Blocking is a technique used in explanatory studies to remove variation that would otherwise obscure the effects of other factors or interactions. SVEM is designed to build predictive models and is not a technique to be used for hypothesis testing. If you are interested in prediction and if you have a variable, such as Day, Machine, or Supplier, that might explain a significant amount of variation, then you should obtain data across levels of this variable and include it in your SVEM model. 

 

Traditional experiments require complete randomization. Where randomization can’t be assured, split-plot designs are required. Is that the case with SVEM?

If your goal is to build a predictive model, restricted randomization should not be a concern, no matter which modeling technique you choose to use. You can develop a predictive model using your data as it stands. SVEM is an excellent technique for developing your predictive model. 

Split-plot designs are used when certain factors are difficult to change while other factors are easy to change. The typical examples come from agriculture, where you can only apply some factors (called whole-plot factors), such as irrigation or fertilizer, to large areas. But within those areas, you can vary other factors (called split-plot factors), such as seed variety. The fact that randomization is restricted by the whole plots affects the independence of measurements, and this impacts hypothesis tests. 

If your goal is prediction, these hypothesis tests are not of interest to you. In the above example for agriculture, to predict which seed variety provides the best yield under various conditions, you can simply construct a predictive model based on your data. It is true that you might observe more variation in your whole plot factors, if you were to include more plots. However, you can model the data that you have, and still develop a useful prediction model.

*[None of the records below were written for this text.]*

Cu -7.907 6.221 12.381
Cu -1.23 6.213 12.382
Cu 5.487 6.203 12.383
Cu -3.649 6.933 12.418
Cu 9.73 6.935 12.412
Cu 0.272 10.262 12.403
Cu 1.601 2.846 12.457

FAQs on Space-Filling Designs using SVEM

If I use a space-filling design, do I need to worry about setting/resetting factors between runs?

Traditional experiments require the setting and resetting of factor levels between all runs. For example, two successive runs, each with a Temperature parameter value set at 50°C, require that the value be reset between the two runs. More specifically, The Temperature value must be taken away from 50°C for a period of time and then returned to ensure that the new measurement reflects the variation in the process.  

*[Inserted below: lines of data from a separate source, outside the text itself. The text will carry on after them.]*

V 0 10.139 12.512
V 1.162 14.461 12.547
V 3.579 14.461 12.547
V 2.371 17.04 12.872
Ge 2.371 2.613 13.187
V 2.371 5.253 13.553
V 0 3.589 13.839
V 1.208 7.858 13.839
V 3.533 7.858 13.839
V 0 12.126 13.839
V 0 16.394 13.839
V 2.371 10.462 14.125
Ge 2.371 13.102 14.49
V 2.371 15.749 14.805
V 1.162 1.254 15.13
V 3.579 1.254 15.13
V 0 5.576 15.165
Ge 0 9.834 15.158
V 0 14.113 15.165
V 0 10.839 7.359
V 2.371 9.484 7.693
V 2.371 11.853 7.92
V 2.371 14.629 8.23
Ge 0 8.51 8.596
V 0 12.745 8.62
V 1.297 0.061 8.723
V 3.444 0.061 8.723
V 0 4.049 8.713
V 2.371 2.668 8.855
Ge 2.371 5.276 9.226
V 2.371 7.929 9.614
V 0 14.764 9.848
V 0 1.962 9.867
V 0 6.2 9.915
V 1.198 10.506 9.92
V 3.543 10.506 9.92
V 2.371 13.116 10.09
Ge 2.371 15.719 10.622
V 2.371 1.314 10.854
V 2.371 3.936 15.49
V 2.371 6.57 15.776
V 2.371 9.12 16.194
Ge 0 3.257 16.443
V 0 7.554 16.426
V 1.188 11.8 16.488
V 3.553 11.8 16.488
V 0 16.053 16.496
V 2.371 14.376 16.83
Ge 2.371 17.062 17.103
V 2.371 2.602 17.535
V 1.222 5.277 17.67
V 3.519 5.277 17.67
V 0 1.014 17.8
V 0 9.486 17.789
V 0 13.684 17.82
V 2.371 7.713 18.137
Ge 2.371 10.407 18.474
V 2.371 13.022 18.789
V 1.206 15.616 18.917
V 3.535 15.616 18.917
Ge 0 7.144 18.96
V 0 11.624 18.994

A (210) slab (20 Ge and 100 V atoms, net moment 24 μB), relaxed in r2SCAN with the first 48 atoms held:
120
Lattice="10.6013 0 0 0 14.1981 0 0 0 24.6414" pbc="T T F"
V 2.1 0 10.481
V 2.141 4.774 10.46
V 2.141 9.424 10.46
V 6.361 0 11.001
Ge 6.361 4.723 11.001
Ge 6.361 9.475 11.001
V 0.02 0 11.521
V 10.58 4.774 11.541
V 10.58 9.424 11.541
V 6.88 2.325 12.04
V 1.58 7.099 12.04
V 6.88 11.873 12.04
V 4.241 1.161 12.061
V 1.601 2.325 12.082
Ge 9.541 2.376 12.061
V 4.241 3.55 12.061
V 4.241 5.939 12.061
V 6.901 7.099 12.081
V 9.541 7.099 12.061
V 4.241 8.26 12.061
V 4.241 10.649 12.061
Ge 9.541 11.822 12.061
V 1.601 11.873 12.082
V 4.241 13.038 12.061
V 8.461 0 12.601
V 8.502 4.774 12.58
V 8.502 9.424 12.58
V 2.12 0 13.121
Ge 2.12 4.723 13.121
Ge 2.12 9.475 13.121
V 6.381 0 13.641
V 6.34 4.774 13.661
V 6.34 9.424 13.661
V 0 1.161 14.181
V 2.64 2.325 14.16
V 7.961 2.325 14.202
Ge 5.301 2.376 14.181
V 0 3.55 14.181
V 0 5.939 14.181
V 2.66 7.099 14.201
V 5.301 7.099 14.181
V 7.941 7.099 14.161
V 0 8.26 14.181
V 0 10.649 14.181
Ge 5.301 11.822 14.181
V 2.64 11.873 14.16
V 7.961 11.873 14.202
V 0 13.038 14.181
V 8.539 4.705 7.374
V 8.539 9.493 7.374
V 8.676 0 7.472
V 4.755 7.099 7.731
V 4.628 2.286 7.831
Ge 7.372 2.343 7.754
V 10.032 2.305 7.792
V 7.391 7.099 7.794
V 9.881 7.099 7.812
V 4.628 11.912 7.831
Ge 7.372 11.855 7.754
V 10.032 11.893 7.792
V 2.089 1.256 7.927
V 2.084 3.436 7.948
V 2.084 10.762 7.948
V 2.089 12.942 7.927
V 2.103 5.871 7.989
V 2.103 8.328 7.989
V 6.378 0 8.433
V 6.435 4.731 8.38
V 6.435 9.467 8.38
V 0.025 0 8.853
Ge 10.585 4.718 8.92
Ge 10.585 9.48 8.92
V 4.253 0 9.331
V 4.263 4.705 9.366
V 4.263 9.493 9.366
V 5.827 7.099 9.838
V 8.486 1.169 9.934
V 0.51 2.344 9.9
V 5.814 2.335 9.921
V 8.461 3.54 9.933
V 8.472 5.932 9.934
V 0.5 7.099 9.907
V 3.216 7.099 9.883
V 8.472 8.266 9.934
V 8.461 10.658 9.933
V 0.51 11.855 9.9
V 5.814 11.863 9.921
V 8.486 13.029 9.934
Ge 3.193 2.357 10.02
Ge 3.193 11.841 10.02
V 4.218 4.758 14.661
V 4.218 9.44 14.661
V 4.212 0 14.784
Ge 8.455 4.717 15.183
Ge 8.455 9.482 15.183
V 8.488 0 15.263
V 2.11 0 15.736
V 2.109 4.717 15.794
V 2.109 9.481 15.794
V 6.409 1.211 16.212
V 6.349 3.488 16.235
V 6.347 5.89 16.183
V 6.347 8.309 16.183
V 6.349 10.71 16.235
V 6.409 12.987 16.212
Ge 1.106 2.348 16.342
V 3.793 2.322 16.331
V 9.037 2.313 16.334
V 1.163 7.099 16.281
V 9.191 7.099 16.317
Ge 1.106 11.85 16.342
V 3.793 11.876 16.331
V 9.037 11.885 16.334
V 3.923 7.099 16.374
V 10.387 0 16.676
V 10.501 4.713 16.69
V 10.501 9.485 16.69
Ge 4.302 4.717 17.238
Ge 4.302 9.481 17.238
V 4.307 0 17.378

With space-filling designs, the design points are randomly placed within the space. It is unlikely that that any column will have the same values for successive points. However, we do suggest resetting factor levels between successive observations, if possible. This practice allows measurements to reflect variation that is inherent in the process. 

How many points should I include in my space-filling design?

The ideal design size for a prediction problem is a largely unexplored area of designed experiments.  As a general guideline for space-filling designs, two times the number of factors seems to work well in terms of estimating good predictive models. To date, there has been no compelling research on this topic.  

Traditional sample size calculations in design of experiments were always suspect to begin with, and were focused on hypothesis testing and power, which are irrelevant to prediction. In other words, it is not merely the number of runs, but how they are distributed that matters more significantly. No criterion for optimality in Design of Experiments directly addresses this issue at present.  

Space-filling designs don’t intentionally place design points on the boundary of the design region. Is this a problem?

We don’t see this as an issue. Space-filling designs place design points in a way that they cover the entire design space. This allows you to develop a predictive model that works well over the entire design space, and these models usually extend well up to the design space boundaries.  

Of the different space-filling methods (such as Sphere Packing, Maximum Entropy), which are the best?

We recommend the Fast Flexible Filling method with the Max Pro criterion, which is the default criterion in JMP software. This method attempts to distribute points throughout the design space by maximizing the distances between potential design points.